Our next maintenance period is scheduled for Thursday, Aug 9 through Saturday, Aug 11, 2018.
Schedulers
Job-specific temporary directories (may require user action): Complete as planned. Please see the maintenance day announcement (https://blog.pace.gatech.edu/?p=6158) to see how this impacts your jobs.
ICE (instructional cluster) scheduler migration to a different server (may require user action): Complete as planned. Users should not notice any differences.
Systems Maintenance
ASDL cluster (requires no user action): Complete as planned. Bad CMOS batteries are replaced and the fileserver has a replacement CPU. Memory problems were related to bad CPU, which are resolved without changing any Memory DIMMs.

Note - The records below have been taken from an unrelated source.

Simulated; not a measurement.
{"formula": "YRh", "space_group": "Pm-3m", "property": "relaxed structure and ground state", "method": {"name": "RPBE", "program": "dft", "in_general": "The crystal is relaxed with density functional theory in a plane-wave PAW code, using RPBE, a GGA functional, with spin. DFT starts from a learned potential's guess (PET-MAD or PET-OMat) where that lies near the starting structure, and from the starting structure too where the guess goes far. A few collinear magnetic orders are tried wherever a moment survives, and the relaxation keeps the starting symmetry unless such an order lowers it. All this is at 0 K, for perfectly ordered crystals, without zero-point energy, spin–orbit coupling, a Hubbard U or long-range dispersion forces."}, "structure": {"cell": {"a": 3.464}, "sites": [["Y", "1a", 0, 0, 0], ["Rh", "1b", 0.5, 0.5, 0.5]], "relaxed_in": "RPBE", "starting_structure": "a measured one from the Crystallography Open Database", "before_relaxation": {"space_group": "Pm-3m", "cell": {"a": 3.407}, "sites": [["Y", "1a", 0, 0, 0], ["Rh", "1b", 0.5, 0.5, 0.5]]}}, "values": {"volume_Å3_per_atom": 20.78, "density_g_per_cm3": 7.66, "formation_energy_eV_per_atom": -0.826, "band_gap_eV": 0.0, "magnetic_order": "none"}, "measured": ["Measured at an unlisted temperature: a = 3.407 Å (Dwight et al., Acta Crystallographica 18, 835, 1965; COD 2310893). The relaxed volume is 5.1% larger."], "notes_on_the_results": {"notes": ["Relaxed YRh: space group Pm-3m, 2 atoms in the primitive cell, 20.78 Å³ per atom, 7.66 g/cm³", "Neighbours: Y has 8 Rh at 3.00 Å and 6 Y at 3.46 Å. Rh has 8 Y at 3.00 Å and 6 Rh at 3.46 Å.", "Formation energy: −0.826 eV per atom, from hcp Y (space group P6_3/mmc) and fcc Rh (space group Fm-3m).", "Magnetism: no moments. No lower state came from starting with parallel spins.", "Band gap (RPBE): none, so it is a metal. The density of states at the Fermi level, averaged over about 0.1 eV, is 0.49 per eV per atom."]}, "run_times": {"this_calculation": ["RPBE single point, 4 runs (2 atoms): from 2 s (256 k-points, spin-polarised) to 3 s (1,372 k-points, spin-polarised, light settings) on 4 vCPUs (AMD EPYC), summing to 10 s.", "RPBE relaxation, 2 runs (2 atoms): 4 s (2,916 k-points, 5 steps) and 8 s (5,324 k-points, 4 steps) on 4 vCPUs.", "RPBE single point with band energies (2 atoms, 11×11×11 k-mesh, bands at 190 k-points): 3 s on 4 vCPUs (AMD EPYC).", "Together these used 1.7 vCPU-minutes."]}}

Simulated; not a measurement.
{"formula": "MgGaAlS4", "space_group": "Imma", "property": "band gap", "method": {"name": "HSE06, without phonons or spin–orbit coupling, but for the values that name the coupling", "program": "dft", "known_error": "In our tests on 150 semiconductors to which it gave 1 to 4 eV, HSE06 missed the measured gap by 0.3 eV on average, and was up to about 1 eV too narrow in ionic ones."}, "structure": {"cell": {"a": 7.135, "b": 7.245, "c": 10.152}, "sites": [["Mg", "4c", 0.25, 0.25, 0.25], ["Ga", "4e", 0, 0.25, 0.6367], ["Al", "4a", 0, 0, 0], ["S", "8h", 0, 0.0083, 0.2361], ["S", "8i", 0.2338, 0.25, 0.0003]], "relaxed_in": "r²SCAN", "starting_structure": "a calculated one from the Alexandria database"}, "values": {"band_gap_eV": 1.89, "gap_type": "direct", "valence_top_at": "Γ", "conduction_bottom_at": "Γ", "least_direct_gap_eV": 1.89, "band_gap_with_spin_orbit_eV": 1.89}, "ground_state": {"method": "r²SCAN", "program": "dft", "energy_above_hull_meV_per_atom": 42, "band_gap_eV": 1.33, "magnetic_order": "none"}, "notes_on_the_results": {"notes": ["Spin–orbit coupling doesn't change the gap in r²SCAN on this structure, and so is taken not to change HSE06's."]}, "run_times": {"this_property": ["HSE06 single point with band energies (14 atoms, 4×4×4 k-mesh, bands at 1 k-point): 16 s on 16 vCPUs (AMD EPYC).", "r²SCAN+SOC single point with band energies (14 atoms, 48 k-points, with a search for the band edges over many further k-points): 15 s on 16 vCPUs (AMD EPYC).", "Together these used 8.3 vCPU-minutes.", "Of these, the runs added for a study of the band edges with spin–orbit coupling (methods run: r²SCAN+SOC) used 4.0 vCPU-minutes.", "A calculation may also rest on runs that weren't added for it."]}}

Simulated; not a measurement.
{"series": "Loss of OPh from MCl2(OPh) as a radical, in the gas", "what_changes": "the central atom, M", "about": "These values are gathered from the members' own records, and the series may have further members that aren't given here. A pair of members is compared in the methods that have both. The methods disagree on it if two put it in opposite orders, each by more than any stated margin, and it's otherwise too close to tell if one is within that margin. Signs are counted likewise. A percentage is null where the mean size is within the margin. Agreement between methods doesn't show that they're right.", "quantities": [{"quantity": "the reaction's enthalpy at 298 K, in kJ/mol", "methods_and_checks": ["Single points, in Gaussian bases, on PBE0-D3(BJ) structures, with shared vibrational and spin–orbit terms. CCSD(T) is in a triple-zeta basis, with MP2's correction to quadruple zeta. A member may never have been made. The check that follows covers only the members that are marked as within it. On 36 measured main-group bond enthalpies (nearly all to H, halogens or alkyls, and none of them to Ga or In), ωB97M-V is off by a mean of 10 kJ/mol (3.1%), and passes the marks that were set beforehand."], "members": [{"member": "BCl2(OPh)", "ωB97M-V": 488.5, "PBE0-D3(BJ)": 463.2, "r²SCAN-D4": 446.3, "ωB97M(2)": 488.2, "CCSD(T)": 480.8}, {"member": "AlCl2(OPh)", "ωB97M-V": 404.4, "PBE0-D3(BJ)": 378.1, "r²SCAN-D4": 374.0, "ωB97M(2)": 401.6, "CCSD(T)": 404.5}, {"member": "GaCl2(OPh)", "ωB97M-V": 282.4, "PBE0-D3(BJ)": 270.8, "r²SCAN-D4": 265.0, "ωB97M(2)": 295.2, "CCSD(T)": 297.3}, {"member": "InCl2(OPh)", "ωB97M-V": 218.6, "PBE0-D3(BJ)": 203.6, "r²SCAN-D4": 198.3, "ωB97M(2)": 226.9, "CCSD(T)": 223.2}], "agreement": {"margin": 4.0, "all methods": {"on_each_member's_sign": {"agree": 4, "disagree": 0}, "on_each_pair's_order": {"agree": 6, "disagree": 0}}, "PBE0-D3(BJ) against ωB97M-V": {"on_each_member's_sign": {"agree": 4, "disagree": 0}, "on_each_pair's_order": {"agree": 6, "disagree": 0}, "mean_difference": -19.5, "mean_absolute_difference_as_percent_of_the_mean_size": 5.6, "mean_absolute_difference_in_changes_between_members_as_percent_of_their_mean_size": 5.8}, "r²SCAN-D4 against ωB97M-V": {"on_each_member's_sign": {"agree": 4, "disagree": 0}, "on_each_pair's_order": {"agree": 6, "disagree": 0}, "mean_difference": -27.6, "mean_absolute_difference_as_percent_of_the_mean_size": 7.9, "mean_absolute_difference_in_changes_between_members_as_percent_of_their_mean_size": 9.1}, "ωB97M(2) against ωB97M-V": {"on_each_member's_sign": {"agree": 4, "disagree": 0}, "on_each_pair's_order": {"agree": 6, "disagree": 0}, "mean_difference": 4.5, "mean_absolute_difference_as_percent_of_the_mean_size": 1.7, "mean_absolute_difference_in_changes_between_members_as_percent_of_their_mean_size": 5.9}, "CCSD(T) against ωB97M-V": {"on_each_member's_sign": {"agree": 4, "disagree": 0}, "on_each_pair's_order": {"agree": 6, "disagree": 0}, "mean_difference": 2.98, "mean_absolute_difference_as_percent_of_the_mean_size": 2.0, "mean_absolute_difference_in_changes_between_members_as_percent_of_their_mean_size": 7.8}}}, {"quantity": "the length of the bond that breaks, in Å", "methods_and_checks": ["Relaxed in PBE0-D3(BJ), in the DFT code. On 33 measured gas-phase bond lengths, PBE0-D3(BJ) is off by a mean of 0.009 Å (0.5%), and passes the marks that were set beforehand."], "members": [{"member": "BCl2(OPh)", "PBE0-D3(BJ)": 1.341}, {"member": "AlCl2(OPh)", "PBE0-D3(BJ)": 1.668}, {"member": "GaCl2(OPh)", "PBE0-D3(BJ)": 1.763}, {"member": "InCl2(OPh)", "PBE0-D3(BJ)": 1.974}]}]}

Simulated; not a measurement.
{"formula": "Rb2PbI2Br2", "space_group": "I4/mmm", "property": "electric field gradients and quadrupole couplings", "method": {"name": "r²SCAN+rVV10", "program": "dft", "known_error": "In our tests on 74 crystals, 83 quadrupole couplings of various elements lay typically 10% from the measured ones, and within 25% four times in five, though small ones can be far off."}, "notes": ["The gradients are for atoms at rest. Vzz is the tensor's principal value of largest size. A coupling is the size of eQVzz/h, for the isotope's tabulated quadrupole moment Q (Stone, IAEA, INDC(NDS)-0833, 2021).", "Spin–orbit coupling is left out, which can move the gradients at and beside Pb and I. In our tests it moved some heavy elements' by next to nothing, and Bi's in Bi₂Se₃ by over half.", "We haven't compared a gradient at Pb with measurement, so the known error doesn't cover it.", "The remaining notes are on the crystal's structure and ground state.", "Without spin–orbit coupling, the gap in r²SCAN+rVV10 of a halide of Tl or Pb is typically about 10% too narrow.", "With spin–orbit coupling a gap in r²SCAN+rVV10 is usually too narrow, so it needn't be nearer the real one than the gap without."], "structure": {"cell": {"a": 5.818, "c": 18.37}, "sites": [["Rb", "4e", 0, 0, 0.3687], ["Pb", "2a", 0, 0, 0], ["I", "4e", 0, 0, 0.1731], ["Br", "4c", 0, 0.5, 0]], "relaxed_in": "r²SCAN+rVV10", "starting_structure": "a calculated one from the Alexandria database"}, "values": {"sites": {"Rb": {"Vzz_1e21_V_per_m2": -1.02, "asymmetry": 0.0, "isotope": "87Rb", "quadrupole_coupling_size_MHz": 3.3, "highest_NQR_line_MHz": 1.65}, "Pb": {"Vzz_1e21_V_per_m2": -9.5, "asymmetry": 0.0}, "I": {"Vzz_1e21_V_per_m2": 15.9, "asymmetry": 0.0, "isotope": "127I", "quadrupole_coupling_size_MHz": 264, "highest_NQR_line_MHz": 79.2}, "Br": {"Vzz_1e21_V_per_m2": 17.5, "asymmetry": 0.33, "Vzz_axis": "at right angles to c (towards a neighbouring Pb)", "isotope": "79Br", "quadrupole_coupling_size_MHz": 130, "highest_NQR_line_MHz": 66.4}}}, "ground_state": {"method": "r²SCAN+rVV10", "program": "dft", "energy_above_hull_meV_per_atom": 49, "magnetic_order": "none"}, "notes_on_the_results": {"notes": ["By Löwdin's projections, Br's p orbital along the axis of Vzz holds 1.67 electrons, and the two across it 1.93 each on average. These counts move charge from anions to cations, so they compare only between sites with like neighbours, and to about 0.03 electron. In our tests such counts followed large changes of a gradient, but not always those of about 10%."]}, "run_times": {"this_property": ["r²SCAN+rVV10 single point with electric field gradients (7 atoms, 147 k-points): 19 s on 4 vCPUs (Intel Xeon).", "r²SCAN+rVV10 single point (7 atoms, 147 k-points): 26 s on 4 vCPUs (Intel Xeon).", "Together these used 3.0 vCPU-minutes."]}}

Replace PDUs on Rich133 H37 Rack (requires no user action): Deferred per the request of cluster owner.
LIGO cluster rack replacement (requires no user action): Complete as planned.
Storage
GPFS filesystem client updates on all of the PACE compute nodes and servers (requires no user action): Complete as planned, and tested. Please report any missing storage mounts to pace-support.
Run routine system checks on GPFS filesystems (requires no user action): Complete as planned, no problems found!
Network
The IB network card firmware upgrades (requires no user action): Complete as planned.
Enable 10GbE on physical headnodes (requires no user action): Complete as planned.
Several improvements on networking infrastructure (requires no user action): Complete as planned.